The gross proceeds from the sale of the FT Shares will be used to incur "Canadian exploration expenses" (as such term is defined in the Income Tax Act (Canada)) (the "Qualifying Expenditures").
The Qualifying Expenditures will be renounced to the subscribers of FT Shares with an effective date no later than December 31, 2019, in the aggregate amount of not less than the total amount of the gross proceeds raised from the issue of the FT Shares.
In consideration for its services, the Underwriter received a cash commission equal to 6.0% of the gross proceeds of the Brokered Financing and 466,680 broker warrants, with each such broker warrant entitling the holder to purchase one common share of the Company at a price of C$0.45 per common share for a period of 24 months from the date of issuance.

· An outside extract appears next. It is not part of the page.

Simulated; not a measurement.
{"formula": "La3Co2B2N3", "space_group": "I4/mmm", "property": "electric field gradients and quadrupole couplings", "method": {"name": "r²SCAN", "program": "dft", "known_error": "In our tests on 74 crystals, 83 quadrupole couplings of various elements lay typically 10% from the measured ones, and within 25% four times in five, though small ones can be far off."}, "notes": ["The gradients are for atoms at rest. Vzz is the tensor's principal value of largest size. A coupling is the size of eQVzz/h, for the isotope's tabulated quadrupole moment Q (Stone, IAEA, INDC(NDS)-0833, 2021). A site's number counts its element's sites in the structure's order.", "The remaining notes are on the crystal's structure and ground state.", "r²SCAN puts the magnetic metals Cr, Fe and Co too low in energy beside many of their compounds, so this crystal's energy above the hull may be too high."], "values": {"sites": {"La1": {"Vzz_1e21_V_per_m2": 2.62, "asymmetry": 0.0, "isotope": "139La", "quadrupole_coupling_size_MHz": 13.0, "highest_NQR_line_MHz": 2.8}, "La2": {"Vzz_1e21_V_per_m2": 0.54, "asymmetry": 0.0, "isotope": "139La", "quadrupole_coupling_size_MHz": 2.69, "highest_NQR_line_MHz": 0.576}, "Co": {"Vzz_1e21_V_per_m2": 4.54, "asymmetry": 0.0, "isotope": "59Co", "quadrupole_coupling_size_MHz": 46.2, "highest_NQR_line_MHz": 9.89}, "B": {"Vzz_1e21_V_per_m2": -1.18, "asymmetry": 0.0, "Vzz_axis": "along c (towards a neighbouring N)", "isotope": "11B", "quadrupole_coupling_size_MHz": 1.15, "highest_NQR_line_MHz": 0.577}, "N1": {"Vzz_1e21_V_per_m2": 0.93, "asymmetry": 0.0, "isotope": "14N", "quadrupole_coupling_size_MHz": 0.46, "highest_NQR_line_MHz": 0.345}, "N2": {"Vzz_1e21_V_per_m2": -0.08, "asymmetry": 0.0, "isotope": "14N", "quadrupole_coupling_size_MHz": 0.037, "highest_NQR_line_MHz": 0.028}}}, "structure": {"cell": {"a": 3.725, "c": 20.061}, "sites": [["La", "2a", 0, 0, 0], ["La", "4e", 0, 0, 0.3674], ["Co", "4d", 0, 0.5, 0.25], ["B", "4e", 0, 0, 0.2011], ["N", "2b", 0, 0, 0.5], ["N", "4e", 0, 0, 0.1271]], "relaxed_in": "r²SCAN", "starting_structure": "a calculated one from the Alexandria database"}, "ground_state": {"method": "r²SCAN", "program": "dft", "energy_above_hull_meV_per_atom": 23, "magnetic_order": "none"}, "notes_on_the_results": {"notes": ["By Löwdin's projections, B's p orbital along the axis of Vzz holds 0.87 electrons, and the two across it 0.84 each on average. These counts move charge from anions to cations, so they compare only between sites with like neighbours, and to about 0.03 electron. In our tests an imbalance of under 0.2 electron followed the gradient poorly.", "At La1, La2, Co, N1 and N2, a coarser mesh of k-points may change the gradient by up to a quarter, or by 0.04 × 10²¹ V/m² where it is small."]}, "run_times": {"this_property": ["r²SCAN single point with electric field gradients, 2 runs (10 atoms): 13 s (1,600 k-points) and 17 s (3,125 k-points) on 16 vCPUs (AMD EPYC).", "r²SCAN single point (10 atoms, 675 k-points): 24 s on 4 vCPUs (AMD EPYC).", "Together these used 9.6 vCPU-minutes."]}}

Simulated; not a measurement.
{"formula": "Mn3O4", "space_group": "I4_1/amd", "property": "the elastic constants, and the bulk, shear and Young's moduli", "method": {"name": "small strains, starting from the crystal as relaxed in revTPSS", "program": "VASP 6.6.1", "run_in": "revTPSS", "as_run": ["VASP strained the relaxed crystal, in revTPSS."], "in_general": "The cell is strained slightly along each independent direction, its atoms are relaxed, and the elastic constants are read from the stresses, in the ground state's own method and magnetic order. The moduli are Hill's means for a dense polycrystal at 0 K. They say how a perfect crystal gives at first, and nothing of when it yields or breaks. Our DFT code, VASP or ABINIT gives the forces and stresses, and our own scripts fit the constants to them. Outside our DFT code they also relax the atoms, and they correct VASP's stress for its cutoff."}, "notes": ["VASP strained the relaxed crystal, in revTPSS."], "caution": "Some of these results are doubtful; see the notes after them.", "values": {"bulk_modulus_in_GPa": null, "shear_modulus_in_GPa": null, "Young's_modulus_in_GPa": null}, "structure": {"origin_choice": 2, "cell": {"a": 5.744, "c": 9.402}, "sites": [["Mn", "4a", 0, 0.75, 0.125], ["Mn", "8d", 0, 0, 0.5], ["O", "16h", 0, 0.0251, 0.2572]], "relaxed_in": "revTPSS", "starting_structure": "a measured one from the Crystallography Open Database"}, "notes_on_the_results": {"notes": ["Stiffness: no reliable result. A strained cell lies 0.8 meV per atom lower than it would if its stress were linear in the strain, so the stresses give no reliable elastic constants. That can happen where a strain lets an open shell's orbitals or spins settle into another state, or where the crystal is near an instability.", "A linear fit to the stresses all the same gives, in GPa, C₁₁ = 240, C₁₂ = 92.0, C₁₃ = 105, C₃₃ = 159, C₄₄ = 38.8, C₆₆ = 20.8 (atoms relaxed under strains of about 1%, x along a and y in the plane of a and b, averaged over magnetic domains). Hill's mean of those gives a bulk modulus of 136 GPa and a shear modulus of 39.0 GPa. These numbers may be far off, and don't count as results."]}, "run_times": {"this_calculation": ["The learned potential PET-OMat, finite-difference Hessian to precondition DFT's relaxation, 7 runs (14 atoms): 12 to 14 s each on 4 vCPUs (AMD EPYC), summing to 89 s.", "VASP, revTPSS relaxation in a fixed cell for the elastic constants, 7 runs (14 atoms, 7×7×7 k-mesh, spin-polarised): from 19 min (4 steps) to 80 min (14 steps) on 32 vCPUs, summing to 4.2 h.", "Together these used 134 vCPU-hours."]}}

The Company originally planned to raise gross proceeds of $2.65 million pursuant to the Non-Brokered Financing and the Company will be increasing that total by up to $572,744 which will consist of up to 1,431,858 additional units ("Units") at of price of $0.40 per Unit, to raise gross proceeds of up to $3,222,744.
The Units are comprised of one common share of the Company and one-half of one common share purchase warrant. Each whole common share purchase warrant will entitle the holder to acquire one common share of the Company at a price of $0.60 per common share for a period of 24 months following the date of issuance. The gross proceeds from the sale of Units will be used for exploration on the Company’s projects and general corporate purposes. No commission is payable under the Non-Brokered Financing.
Certain insiders of the Company (the "Purchasing Insiders") are expected to participate in the Non-Brokered Financing. Pursuant to Multilateral Instrument 61-101- Protection of Minority Security Holders in Special Transactions ("MI - 61-101"), a purchase by the Purchasing Insiders would be a "related party transaction". The Company expects to be exempt from the requirements to obtain a formal valuation or minority shareholder approval in connection with the Non-Brokered Financing in reliance on sections 5.5(a) and 5.7(a), respectively, of MI 61-101, as neither the fair market value of the securities received by such parties nor the proceeds for such securities received by the Company will 25% of the Company's market capitalization as calculated in accordance with MI 61-101.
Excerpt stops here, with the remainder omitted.